Problem description :: Give back an exact copy of the lines in the records below, from the line that has "Al3PAs2 & No." through the line that has "BaV2PdO8 & No.", and nothing besides.

(Dataset entries)
* * * * * * *
Crystal & Symmetry & System & Theory & Remark & Result & measured \\
\hline
SiGe & No. 156 & 6 GPa & B3LYP & - & lowest optical phonon at the zone centre (negative if imaginary) 63.49 cm⁻¹ & - \\
BaZnTe2O7 & No. 40 & biaxially strained by -1% in the (001) plane & MACE-MPA-0 (machine-learned potential) & without LO-TO splitting & top optical phonon 745 cm⁻¹ & - \\
Pb4S3Te & No. 160 & - & DFT (PBEsol) & - & computed smallest direct gap 1.506 eV & - \\
Ba2PtO4 & No. 65 & - & B1WC & - & computed band gap 1.82 eV & - \\
gallium monoxide & No. 71 & - & DFT (PBEsol) & without LO-TO splitting & top optical phonon 564 cm⁻¹ & - \\
Al3PAs2 & No. 156 & uniaxial strain ∥ [1-100]: +1% & GFN1-xTB (tight binding) & - & energy relative to the unstrained cell 0.576 meV/atom; uniaxial stress, positive in tension 0.865 GPa & - \\
BaV2PdO8 & No. 147 & - & DFT (r2SCAN) & - & mean electron mass 3.26 electron masses & - \\
SrPb4SeS4 & Imm2 & - & DFT (PBEsol) & - & shear modulus (Hill average) 30.47 GPa; Young's modulus (Hill average) 77.66 GPa; highest zone-centre vibration of the computed cell 231.6 cm⁻¹; energy of mixing from SrPb4Se5 and SrPb4S5 in the Immm structure -0.672 meV/atom; Poisson's ratio (Hill average) 0.274; longitudinal speed of sound in a polycrystal 3.729 km/s & - \\
TaTi3Mo4 & No. 25 & - & HSEsol & - & volume 15.9 Å³ per atom & - \\
CaNi4S6O2 & No. 166 & - & hybrid DFT (HSE06) & - & net moment 0.15 μB per atom & - \\
SrPb4 & No. 139 & - & hybrid DFT (HSE06) & without LO-TO splitting & top optical phonon 104 cm⁻¹ & - \\
wurtzite zinc oxide & No. 186 & +2.4% biaxial strain in (10-10), no Poisson relaxation & MACE-MPA-0 (machine-learned potential) & without LO-TO splitting & top optical phonon 468 cm⁻¹ & ZnO (P63mc): highest zone-centre phonon = 552 cm⁻¹ (the silent B1 mode, at 10 K, by inelastic neutron scattering, on a single crystal) \\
* * * * * * *
Output of the exercise ::
Al3PAs2 & No. 156 & uniaxial strain ∥ [1-100]: +1% & GFN1-xTB (tight binding) & - & energy relative to the unstrained cell 0.576 meV/atom; uniaxial stress, positive in tension 0.865 GPa & - \\
BaV2PdO8 & No. 147 & - & DFT (r2SCAN) & - & mean electron mass 3.26 electron masses & - \\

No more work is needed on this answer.